Yesterday when I took out that old typewriter my youngest brother came over and had a look. Never one for the art of words, he astounded me by his keen interest in learning how to use it. I spent the better half of an hour tweaking and tuning the Smith-Corona until it worked more-or-less like it was supposed to, then loaded it with a sheet of paper and showed him how it works.
24 hours later here I am typing this online while he and the rest of my brothers are still excited over this decrepit scrap of metal (which probably will no longer be sold given their sudden interest – if it holds) with technology for centuries past. It’s interesting to see what comes of this – I have never seen them write a single essay, story, article, or other piece of literature of their own free will and under no duress, and that set me pondering.
I think I may have it figured out – sometimes you don’t need a tool, you need a friend. A book to hold close to you, a book to read in the dead of the night while curled up in bed, a book for you to pour in your soul, to leave records of memories behind in every fold, pore, and seam, and to listen to in happiness and bliss as it whispers its secrets back to you – that’s something that neither Adobe’s Acrobat Reader nor Microsoft’s eBook Reader can ever hope to copy.
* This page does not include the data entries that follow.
{"formula": "C4H3KN2O4", "sg": "C2/c", "case": "(001) surface, ending in O over K", "xc": "r²SCAN+rVV10", "direction-averaged surface stress (tensile positive) [N/m]": 0.1}
{"formula": "Cu2InGaS4", "sg": "I-4", "case": "(110) surface, ending in S over CuGa and, on the other side, ending in CuInS2 over S", "xc": "r2SCAN meta-GGA", "surface energy averaged over both terminations [J/m^2]": 0.53, "half the trace of the mean surface stress tensor (tensile positive) [N/m]": 0.2}
{"formula": "Sn₂CdMgAs₄", "sg": "I4̄", "case": "cobalt atom occupying a tin lattice site, 2d position, fractional coordinates 0, 0.5, 0.75", "xc": "r²SCAN+rVV10 with HSE06 band edges", "N_unpaired (q = +1)": 0.00, "N_unpaired (q = 0)": 1, "N_unpaired (q = -2)": 3}
{"formula": "Ni₃Sc₂Si", "sg": "P6₃/mmc", "case": "(0001) slab, terminated by 3 Ni over Sc and, on the other side, terminated by Sc over Si", "xc": "r2SCAN meta-GGA", "surface energy averaged over both terminations [J/m^2]": 1.95, "half the trace of the mean surface stress tensor (tensile positive) [N/m]": 1.5}
{"formula": "ZnSr₂S₃", "sg": "Pnma", "case": "iron atom occupying a zinc lattice site, in the growth environment that most promotes this defect", "xc": "r²SCAN with HSE06 band edges", "E_f(q = +1, EF = E_VBM) [eV]": -1.45, "E_f(q = 0, EF = E_VBM) [eV]": 0.01, "E_f(q = -1, EF = E_VBM) [eV]": 2.79}
{"formula": "Zr₃HfO₈", "sg": "I4̄2m", "case": "hafnium antisite on the zirconium site, 4d position, fractional coordinates 0, 0.5, 0.25", "xc": "r²SCAN with HSE06 band edges", "remark": "Its formation energy is below zero at every Fermi level, so either the crystal takes up this defect in bulk, or a competing phase that would limit it isn't listed", "zero-phonon transition energy for electron capture by the q = +2 defect [eV]": 4.14, "dFC (electron capture, initial charge state +2) [eV]": 3.46, "average phonon energy ⟨ħω⟩ for electron trapping at a defect of charge +2 [meV]": 68, "lower-bound Huang-Rhys factor for capture of an electron by the defect with charge +2": 50.6, "classical barrier height Eb for radiationless electron capture at defect charge +2 [eV]": 0.03}
{"formula": "TiNiBi₂O₆", "sg": "R3", "case": "(112̄0) slab, terminated by O over half a plane of O and O, from the bulk band edges", "xc": "HSE06 hybrid DFT", "IP [eV]": 6.67}
{"formula": "Bi₄Sb₂S₉", "sg": "C2/c", "case": "(111̄) slab, terminated by half a plane of Bi₂S₂ over S", "xc": "r²SCAN+rVV10", "surface energy [J/m^2]": 0.34}
{"formula": "anatase titanium dioxide", "case": "calcium atom occupying a titanium lattice site, in the growth environment that most promotes this defect", "xc": "r²SCAN with HSE06 band edges", "remark": "further charges may be stable", "E_f(q = +2, EF = E_VBM) [eV]": 2.97, "E_f(q = -2, EF = E_VBM) [eV]": 6.85}
{"formula": "CdCu₂GeTe₂Se₂", "sg": "Fmm2", "case": "vacancy on the copper sublattice, in the growth environment that most promotes this defect", "xc": "r²SCAN+rVV10 with HSE06 band edges", "formation energy with the Fermi level at midgap [eV]": 0.05}
{"formula": "Ni₂LaAsN", "sg": "Cmcm", "xc": "r2SCAN meta-GGA", "volume per atom [Å^3/atom]": 14.6}
{"formula": "wurtzite aluminum nitride", "sg": "P6₃mc", "case": "oxygen in an interstitial position", "xc": "HSE06 hybrid DFT", "(+/0) level relative to the valence band maximum [eV]": 1.10, "(+/0) level's depth below the conduction band minimum [eV]": 4.49, "(0/2-) level relative to the valence band maximum [eV]": 3.33, "(0/2-) level's depth below the conduction band minimum [eV]": 2.27}
{"formula": "orthorhombic antimony(III) oxide", "sg": "Pccn", "case": "aluminum atom occupying an antimony lattice site, in the growth environment that most promotes this defect", "xc": "r²SCAN with HSE06 band edges", "remark": "further charges may be stable", "E_f(q = 0, EF = E_VBM) [eV]": 1.52, "E_f(q = -1, EF = E_VBM) [eV]": 4.71, "E_f(q = -2, EF = E_VBM) [eV]": 6.87}
{"formula": "CdHgS₂", "sg": "Pna2₁", "case": "(100) slab, terminated by CdHgS2 over CdHgS2, from the bulk band edges", "xc": "r²SCAN+rVV10", "electron affinity χ [eV]": 5.30}
{"formula": "CaSiP₂", "sg": "P4₁2₁2", "case": "(102) slab, terminated by 2 Ca (out of Ca₃Si) over Si (out of Ca₃Si) and P, from the bulk band edges", "xc": "r2SCAN meta-GGA", "IP [eV]": 4.61}
{"formula": "double perovskite strontium yttrium tantalate", "case": "nickel atom occupying a tantalum lattice site, in the growth environment that most promotes this defect", "xc": "r²SCAN with HSE06 band edges", "formation energy with the Fermi level at midgap [eV]": 0.44}
{"formula": "high-temperature clinoenstatite (magnesium metasilicate)", "sg": "C2/c", "case": "fluorine atom occupying an oxygen lattice site, crystallographic site 8f, atomic coordinates (0.12, 0.25, 0.16)", "xc": "r²SCAN with HSE06 band edges", "luminescence band width at 300 K for capture of a hole by the defect with charge -1 [eV]": 0.90}
{"formula": "Ca2Al2Sn2O9", "sg": "Pbcn", "case": "Si on Al's site, in the growth that favours it most", "xc": "r²SCAN with HSE06 band edges", "remark": "further charges may be stable", "E_f(q = +1, EF = E_VBM) [eV]": -3.21, "E_f(q = -1, EF = E_VBM) [eV]": 6.59}
{"formula": "SnHgCu₂S₄", "sg": "I4̄2m", "xc": "r2SCAN meta-GGA", "formation energy from the elements [eV/atom]": -0.39}
{"formula": "VMg₄O₅", "sg": "I4/m", "case": "(110) slab, terminated by MgO over MgO and VO", "xc": "r²SCAN+U", "m_loc of the uppermost V sites [μB]": 2.18}
{"formula": "AgIn2PSe2", "sg": "I-4m2", "case": "Sn on In's site", "xc": "HSE06 hybrid DFT", "(+/0) level relative to the valence band maximum [eV]": 0.85, "(+/0) level's depth below the conduction band minimum [eV]": 0.01}
{"formula": "SrZrP₂O₈", "sg": "P1̄", "case": "lanthanum atom occupying a strontium lattice site", "xc": "r²SCAN with HSE06 band edges", "remark": "further charges may be stable", "N_unpaired (q = +1)": 0.00, "N_unpaired (q = 0)": 1}
{"formula": "Mo₀.₆₅Pt₀.₃₅S₂", "sg": "R3m", "case": "configurationally random alloy", "xc": "r²SCAN+rVV10", "remark": "The cell didn't keep the structure that is given, since its atoms moved up to 1.4 Å from their sites, so its values are those of a distorted form", "mean absolute spin magnetic moment within Mo atomic spheres [μB]": 0.11}
{"formula": "ZrGe₂ (zirconium digermanide)", "sg": "Cmcm", "xc": "r2SCAN meta-GGA", "formation energy from the elements [eV/atom]": -0.63}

Computed values

amorphous Ge23Se77 | r2SCAN+rVV10 (remark: a learned potential made the glass) | mass density 4.179 g/cm^3 | modulus of elasticity in tension 13.8 GPa | average coordination number 2.46 | average bond length 2.375 angstrom | formation energy -0.125 eV per atom
amorphous Co₄₀Fe₄₅Zr₁₅ alloy | r²SCAN (remark: a learned potential made the glass) | mass density 7.912 g/cm^3 | average coordination number 12.6 | average bond length 2.655 angstrom | formation energy -0.00590 eV per atom
a-As₁₄Ge₁₉S₆₇ | a learned potential | mass density 2.549 g/cm^3 | number of atoms per unit volume 33.53 atoms/nm³ | average coordination number 2.526
a-Ge₂₃Te₇₇ | r2SCAN+rVV10 (remark: a learned potential made the glass) | mass density 5.397 g/cm^3 | modulus of elasticity in tension 19.4 GPa | average coordination number 2.58 | average bond length 2.701 angstrom | formation energy 0.0761 eV per atom
a-Ga₁₅Ge₂₅S₅₀Si₁₀ | a learned potential | mass density 3.190 g/cm^3 | number of atoms per unit volume 40.49 atoms/nm³ | average coordination number 3.106
amorphous B₂₈Co₃₃Fe₃₃Ta₆ alloy | r²SCAN (remark: a learned potential made the glass) | mass density 8.595 g/cm^3 | average coordination number 11.9 | average bond length 2.419 angstrom | formation energy -0.0531 eV per atom
amorphous Si39Mg36Al20Y5 oxide | a learned potential | mass density 2.808 g/cm^3 | number of atoms per unit volume 79.09 atoms/nm³ | average cation coordination 4.479
amorphous Ge50Te36S14 | r2SCAN+rVV10 (remark: a learned potential made the glass) | mass density 5.135 g/cm^3 | modulus of elasticity in tension 31.4 GPa | average coordination number 3.02 | average bond length 2.612 angstrom | formation energy 0.00276 eV per atom
amorphous W₀.₆Ir₀.₄ alloy | r²SCAN (remark: a learned potential made the glass) | mass density 19.70 g/cm^3 | average coordination number 12.1 | average bond length 2.807 angstrom | formation energy 0.117 eV per atom
amorphous Si66Y25Al9 oxynitride with 35% N | r2SCAN+rVV10 (remark: a learned potential made the glass) | mass density 3.443 g/cm^3 | modulus of elasticity in tension 127 GPa | average cation CN 4.57 | average bond length 1.918 angstrom | formation energy -2.51 eV per atom
a-Sn₀.₄₄Zn₀.₃Si₀.₁₄In₀.₁₂O₁.₆₄ | r2SCAN+rVV10 (remark: a learned potential made the glass) | mass density 5.775 g/cm^3 | modulus of elasticity in tension 103 GPa | average cation CN 5.09 | average bond length 2.006 angstrom | formation energy -1.90 eV per atom
a-Nb₀.₇₃Bi₀.₂₇O₂.₂₃ | r2SCAN+rVV10 (remark: a learned potential made the glass) | mass density 5.387 g/cm^3 | modulus of elasticity in tension 63.6 GPa | average cation CN 5.69 | average bond length 2.068 angstrom | formation energy -2.55 eV per atom
a-Ga₂₅S₂₈Se₃₂Si₁₅ | r2SCAN+rVV10 (remark: a learned potential made the glass) | mass density 3.571 g/cm^3 | modulus of elasticity in tension 30.6 GPa | average coordination number 2.97 | average bond length 2.329 angstrom | formation energy -0.554 eV per atom
amorphous As26Te74 | r2SCAN+rVV10 (remark: a learned potential made the glass) | mass density 5.498 g/cm^3 | modulus of elasticity in tension 18.9 GPa | average coordination number 2.37 | average bond length 2.715 angstrom | formation energy 0.119 eV per atom
a-Si₀.₅₄B₀.₄₆OxNy (N/(N+O) = 0.5) | r2SCAN+rVV10 (remark: a learned potential made the glass) | mass density 2.391 g/cm^3 | modulus of elasticity in tension 115 GPa | average cation CN 3.51 | average bond length 1.586 angstrom | formation energy -1.79 eV per atom
a-Nb₀.₆Bi₀.₄O₂.₁ | r2SCAN+rVV10 (remark: a learned potential made the glass) | mass density 6.208 g/cm^3 | modulus of elasticity in tension 62.6 GPa | average cation CN 5.65 | average bond length 2.111 angstrom | formation energy -2.39 eV per atom
amorphous Fe66B17C9Mo8 | r²SCAN (remark: a learned potential made the glass) | mass density 7.503 g/cm^3 | average coordination number 11.7 | average bond length 2.460 angstrom | formation energy 0.109 eV per atom
a-Zr₀.₆₄Zn₀.₃₆O₁.₆₄ | r2SCAN+rVV10 (remark: a learned potential made the glass) | mass density 5.618 g/cm^3 | modulus of elasticity in tension 130 GPa | average cation CN 5.78 | average bond length 2.099 angstrom | formation energy -3.08 eV per atom
amorphous Hf70Sc30 oxynitride with 50% N | r2SCAN+rVV10 (remark: a learned potential made the glass) | mass density 8.346 g/cm^3 | modulus of elasticity in tension 151 GPa | average cation CN 5.66 | average bond length 2.133 angstrom | formation energy -2.71 eV per atom
amorphous Ta50Nb30Bi20 oxide | r2SCAN+rVV10 (remark: a learned potential made the glass) | mass density 6.590 g/cm^3 | modulus of elasticity in tension 65.5 GPa | average cation CN 5.52 | average bond length 2.029 angstrom | formation energy -2.72 eV per atom
a-Ta₀.₅Ti₀.₃La₀.₂O₂.₁₅ | r2SCAN+rVV10 (remark: a learned potential made the glass) | mass density 6.675 g/cm^3 | modulus of elasticity in tension 101 GPa | average cation CN 6.13 | average bond length 2.108 angstrom | formation energy -3.28 eV per atom
amorphous Si59La21B15Zr5 oxide | r2SCAN+rVV10 (remark: a learned potential made the glass) | mass density 3.333 g/cm^3 | modulus of elasticity in tension 59.9 GPa | average cation CN 4.54 | average bond length 1.913 angstrom | formation energy -3.11 eV per atom
amorphous Ge16Te60Se24 | r2SCAN+rVV10 (remark: a learned potential made the glass) | mass density 5.110 g/cm^3 | modulus of elasticity in tension 16.9 GPa | average coordination number 2.39 | average bond length 2.613 angstrom | formation energy 0.00495 eV per atom
a-Sb₅Se₅₀Te₄₅ | r2SCAN+rVV10 (remark: a learned potential made the glass) | mass density 5.202 g/cm^3 | modulus of elasticity in tension 17.1 GPa | average coordination number 2.25 | average bond length 2.631 angstrom | formation energy 0.0753 eV per atom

Formula  Symmetry  System  Method  Result
SrNi2As2  I4/mmm  -1.5% biaxial strain in the (100) plane  MACE-MPA-0 (machine-learned potential)  softest optical mode frequency at q = 0 (negative if unstable) -37.65 cm^-1
ordered Ga0.2In0.8N  Imm2  -  GGA-PBEsol  softest optical mode frequency at q = 0 (negative if unstable) 75.88 cm^-1
SeTeTi  C2/m  -  rVV10  softest optical mode frequency at q = 0 (negative if unstable) 75.65 cm^-1
antiperovskite AuCa3N  -  -  GGA-PBEsol  softest optical mode frequency at q = 0 (negative if unstable) 71.63 cm^-1
CaClI  C2/m  uniaxially strained by -1.5% along [001]  PBEsol+D3  softest optical mode frequency at q = 0 (negative if unstable) 39.96 cm^-1
SnSTe  P63mc  +1% uniaxial strain along [1-100]  rVV10  softest optical mode frequency at q = 0 (negative if unstable) 24.62 cm^-1
F4N2Nb  P-1  -  rVV10  softest optical mode frequency at q = 0 (negative if unstable) 26.46 cm^-1
MoNb2Ta  C2/m  -  GGA-PBEsol  softest optical mode frequency at q = 0 (negative if unstable) 135.8 cm^-1; electron-phonon coupling constant λ 0.744; electron mean free path (EMFP) at room temperature 5.249 nm
AsLa6P3Se2  C2  (100) in-plane biaxial strain of +1.6%  PET-OMat-S (machine-learned potential)  softest optical mode frequency at q = 0 (negative if unstable) 84.44 cm^-1
WTi3SSe7  P3m1  -  rVV10  softest optical mode frequency at q = 0 (negative if unstable) 12.63 cm^-1
CaCdSeTe2Zn  C2  -  GGA-PBEsol  softest optical mode frequency at q = 0 (negative if unstable) 21.96 cm^-1
AsBrO  P4/nmm  -  SevenNet-0+D3(BJ) (machine-learned potential)  softest optical mode frequency at q = 0 (negative if unstable) -41.11 cm^-1
As3Ga2In2P  R3m  under 4 GPa pressure  r²SCAN  softest optical mode frequency at q = 0 (negative if unstable) 37.80 cm^-1
ZnZrO3 (zinc zirconate)  R-3  -  GGA-PBEsol  softest optical mode frequency at q = 0 (negative if unstable) 124.0 cm^-1; mean κ_lat (T = 300 K) 4.221 W/(m·K); lattice thermal conductivity perpendicular to the c axis at room temperature 4.415 W/(m·K); c-axis component of the lattice thermal conductivity tensor at room temperature 3.833 W/(m·K); directionally averaged lattice thermal conductivity at room temperature without isotope scattering 4.244 W/(m·K)
Pd3Pt6ScY2  C2/m  (010) in-plane biaxial strain of +1.5%  r²SCAN  softest optical mode frequency at q = 0 (negative if unstable) 63.12 cm^-1
ordered GeS0.5Te0.5  R3m  under 4 GPa pressure  rVV10  softest optical mode frequency at q = 0 (negative if unstable) 61.69 cm^-1
GeIn2MgN4  I-42m  -  GGA-PBEsol  softest optical mode frequency at q = 0 (negative if unstable) 138.2 cm^-1
Se2Te  C2/m  uniaxially strained by +2% along [001]  optB88-vdW  softest optical mode frequency at q = 0 (negative if unstable) -68.63 cm^-1
InIrRhTi  F-43m  -  GGA-PBEsol  softest optical mode frequency at q = 0 (negative if unstable) 121.2 cm^-1
HgO6Sn2Zn  R3  at the lattice parameters of ZnHgPb2O6  SevenNet-l3i5+D3(BJ) (machine-learned potential)  softest optical mode frequency at q = 0 (negative if unstable) 38.22 cm^-1
GaH4Rb  F-43m  -  r2SCAN+D3(BJ)-ATM  softest optical mode frequency at q = 0 (negative if unstable) 83.77 cm^-1; ε_∞ (isotropic average) 2.565; isotropically averaged refractive index n(λ → ∞) 1.602; optical anisotropy Δn (n_e − n_o) 0.000
GeHf2N  P6_3/mmc  -  GGA-PBEsol  softest optical mode frequency at q = 0 (negative if unstable) 62.92 cm^-1
Ca2LaO6Ta  R-3  -  HSE  softest optical mode frequency at q = 0 (negative if unstable) 122.3 cm^-1
Ag4O3S3  P1  (100) in-plane biaxial strain of +2%  GGA-PBEsol  softest optical mode frequency at q = 0 (negative if unstable) 72.70 cm^-1
Ag2BaMgO8V2  P-3  -  GGA-PBEsol  softest optical mode frequency at q = 0 (negative if unstable) 31.82 cm^-1
BrHILa  R3m  -  SevenNet-l3i5+D3(BJ) (machine-learned potential)  softest optical mode frequency at q = 0 (negative if unstable) 68.58 cm^-1
ordered Si0.75Ge0.25O2  Pmmm  -  r²SCAN  softest optical mode frequency at q = 0 (negative if unstable) 203.2 cm^-1; mean κ_lat (T = 300 K) 49.96 W/(m·K); directionally averaged lattice thermal conductivity at room temperature without isotope scattering 51.78 W/(m·K)
Al3Ge2LiY3  P-62m  -  GGA-PBEsol  softest optical mode frequency at q = 0 (negative if unstable) 129.9 cm^-1; phonon contribution to the basal-plane electrical resistivity at room temperature 31.96 μΩ·cm; phonon resistivity ρ_ph parallel to c at room temperature 38.35 μΩ·cm; electron-phonon coupling constant λ 0.323; electron mean free path (EMFP) at room temperature 7.138 nm
Al4Pt  R-3m  at the lattice parameters of NiAl4  EAM (force field)  softest optical mode frequency at q = 0 (negative if unstable) 66.11 cm^-1
Co2GaGe  Fm-3m  (001) in-plane biaxial strain of +4.5%  HSE  softest optical mode frequency at q = 0 (negative if unstable) 157.0 cm^-1
FeNb5  P4/mmm  (001) in-plane biaxial strain of +1.6%  MACE-MPA-0 (machine-learned potential)  softest optical mode frequency at q = 0 (negative if unstable) 61.10 cm^-1
MgLa4Zn  P4/mmm  -  GGA-PBEsol  softest optical mode frequency at q = 0 (negative if unstable) 39.09 cm^-1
Within DFT-HSE06, Cr2NiAu (No. 123) (under uniaxial strain of -1.2% in the [110] direction) is found to have a density of states N(E) averaged over approximately EF ± 0.4 eV of 0.378 states/eV per atom, a degree of spin polarisation around EF of -11.23 % and a maximum atom-resolved spin moment of 3.881 μB.
ScHf4Fe5 (No. 123) was studied in MACE-MPA-0 (machine-learned potential), where its bulk modulus K equals 145 GPa.
Within DFT-r2SCAN, Y2NiCd (P21/m) is found to have an avg. NN distance at the Cd site (9 neighbors) of 3.075 angstrom.
Cs2RuF6 (P-3m1) was studied in mBEEF, where its net magnetization equals 0.22 μB/atom.
Co2Cu4Al (C2/m) was studied in EAM (force field) (remark: doubtful: it relaxed to a cell whose proportions differ from the given one's by over 8%), where its volume equals 12.3 Å^3/atom.
MnCoAl2 (P4/mmm) (on the lattice of MnCoZn2) was studied in rVV10, where its orbital moment m_orb of the most strongly magnetic element equals 0.025 μB.
Within LDA+U, Sr2NiTaO6 (No. 225) (ferromagnetic configuration) is found to have a net magnetization of 0.10 μB/atom.
Within DFT-PBEsol, BaCaMn4As4 (Pm) (+2% biaxial strain in the (001) plane) is found to have a theoretical band gap of 0.00 eV.
Within PET-OMat-S (machine-learned potential), Sc2InS (No. 194) is found to have a Hill-averaged shear modulus GH of 33.57 GPa, a VRH Young's modulus of 87.07 GPa, an elastic stiffness constant C11 of 103.0 GPa, an elastic stiffness constant C12 of 49.82 GPa, an elastic stiffness constant C13 of 55.05 GPa and an elastic stiffness constant C33 of 120.5 GPa.
L12 PdCu3 (under uniaxial strain of -0.75% in the [110] direction) was studied in r2SCAN+rVV10 (remark: doubtful: the k-mesh, or the interpolation on it, may be too coarse), where its density of states N(E) averaged over approximately EF ± 0.2 eV equals 0.362 states/eV per atom and its average Fermi velocity equals 7.274 10⁵ m/s.
Within DFT-HSE06, Ni3Pt (No. 194) (lattice fixed to that of Ni3Fe) is found to have a theoretical band gap of 0.00 eV.
Within AM05, Ba2HfOS3 (No. 71) is found to have a Hill-averaged shear modulus GH of 36.22 GPa, a VRH Young's modulus of 93.81 GPa, a polycrystalline Poisson's ratio ν (Hill average) of 0.295, a longitudinal sound speed in the polycrystalline material of 4.691 km/s and a polycrystalline transverse sound velocity of 2.529 km/s.
ordered ZnS0.5Se0.25Te0.25 (No. 6) ((001)-plane biaxial strain: -1.6%) was studied in HISS, where its theoretical band gap equals 1.99 eV.
Within DFT (LDA), LaLiGa (P63/mmc) is found to have an E_f of -0.36 eV atom⁻¹.
Within PET-OMat-S (machine-learned potential), CrRh5 (No. 123) is found to have a Hill-averaged shear modulus GH of 141.8 GPa, a VRH Young's modulus of 354.9 GPa, an elastic stiffness constant C11 of 460.6 GPa, an elastic stiffness constant C12 of 88.68 GPa, an elastic stiffness constant C13 of 162.6 GPa and an elastic stiffness constant C33 of 389.5 GPa.
Within BLYP, HfCrN (No. 129) is found to have a density of states N(E) averaged over approximately EF ± 0.2 eV of 0.567 states/eV per atom.
Within DFT-r2SCAN, LiCd2InSe4 (No. 121) ((001) plane strained biaxially by +3%, remaining dimensions unchanged) is found to have a theoretical minimum direct energy gap of 1.471 eV.
SrPb2Br6 (No. 166) was studied in DFT (LDA) (remark: doubtful: it includes the strain energy of another functional's geometry), where its E_f equals -1.55 eV atom⁻¹.
orthorhombic cadmium titanate (No. 62) (under uniaxial strain of -0.8% in the [001] direction) was studied in GW (G₀W₀@PBE), where its photon energy at which the absorption coefficient reaches 10 μm⁻¹ equals 4.038 eV, its reflectance at 589 nm equals 17.58 %, its RI at 589 nm equals 2.444, its absorption index k at 589 nm equals 0.000, its RI at 193 nm equals 1.791 and its absorption index k at 193 nm equals 1.103.
Within DFT-r2SCAN, ordered Ti1.5Zr0.5InC (No. 164) is found to have a mass per unit volume of 6.377 g/cc, a mean distance to the closest neighbouring atom of 2.379 angstrom, a unit cell dimension a of 3.195 angstrom, a c-axis lattice parameter of 28.77 angstrom and an avg. NN distance at the Ti site (3 neighbors) of 2.140 angstrom.
ordered AlAs0.75Sb0.25 (No. 160) (under uniaxial strain of +2% in the [0001] direction) was studied in N12, where its volume equals 24.1 Å^3/atom.
Within PBEsol+DMFT, Fe4ZnGa3 (No. 166) (under uniaxial strain of -1.6% in the [1-100] direction) is found to have a maximum long-time d-shell magnetic moment in the paramagnetic phase of 1.043 μB, a maximum equal-time d-shell moment of 1.930 μB and a quasiparticle mass enhancement of 2.191.
Within DFT-HSE06, Ca3MgZn3 (No. 44) is found to have a theoretical band gap of 0.00 eV.
Within DFT-r2SCAN, Cu2ZnGa2S5 (No. 8) (remark: doubtful: it includes the strain energy of another functional's geometry) is found to have an E_f of -0.76 eV atom⁻¹.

A typewriter is very much the same – as the days go on, as the ideas stream out, and as the sounds of the frantic typing and pounding on the keys comes and goes, something is left behind. When you type on a typewriter you can see your favority keys wear off, the daisy-wheel wear out and fade in it’s lettering, and then you get the warm & satisfied feeling of accomplishment, basking in it’s glory as it courses through your veins. Unlike a computer, when you use a typewriter everything your write, every word that you forced through, every idea that passed from your mind into your fingertips on to the paper stays a lifetime.
When you pick up a used typewriter for the first time, you can feel the memories and the hours those before you spent at the typewriter, and they leave something special behind. It’s a legacy for you to carry and uphold, a duty for you to fulfill, and a friend ready to serve you when you need it, and console you when the ideas just won’t come, a typewriter is something a computer never will be, no matter how hard it may try, and even if it surpasses it in every other manner, a typewriter is just something different, and something that’s now gone.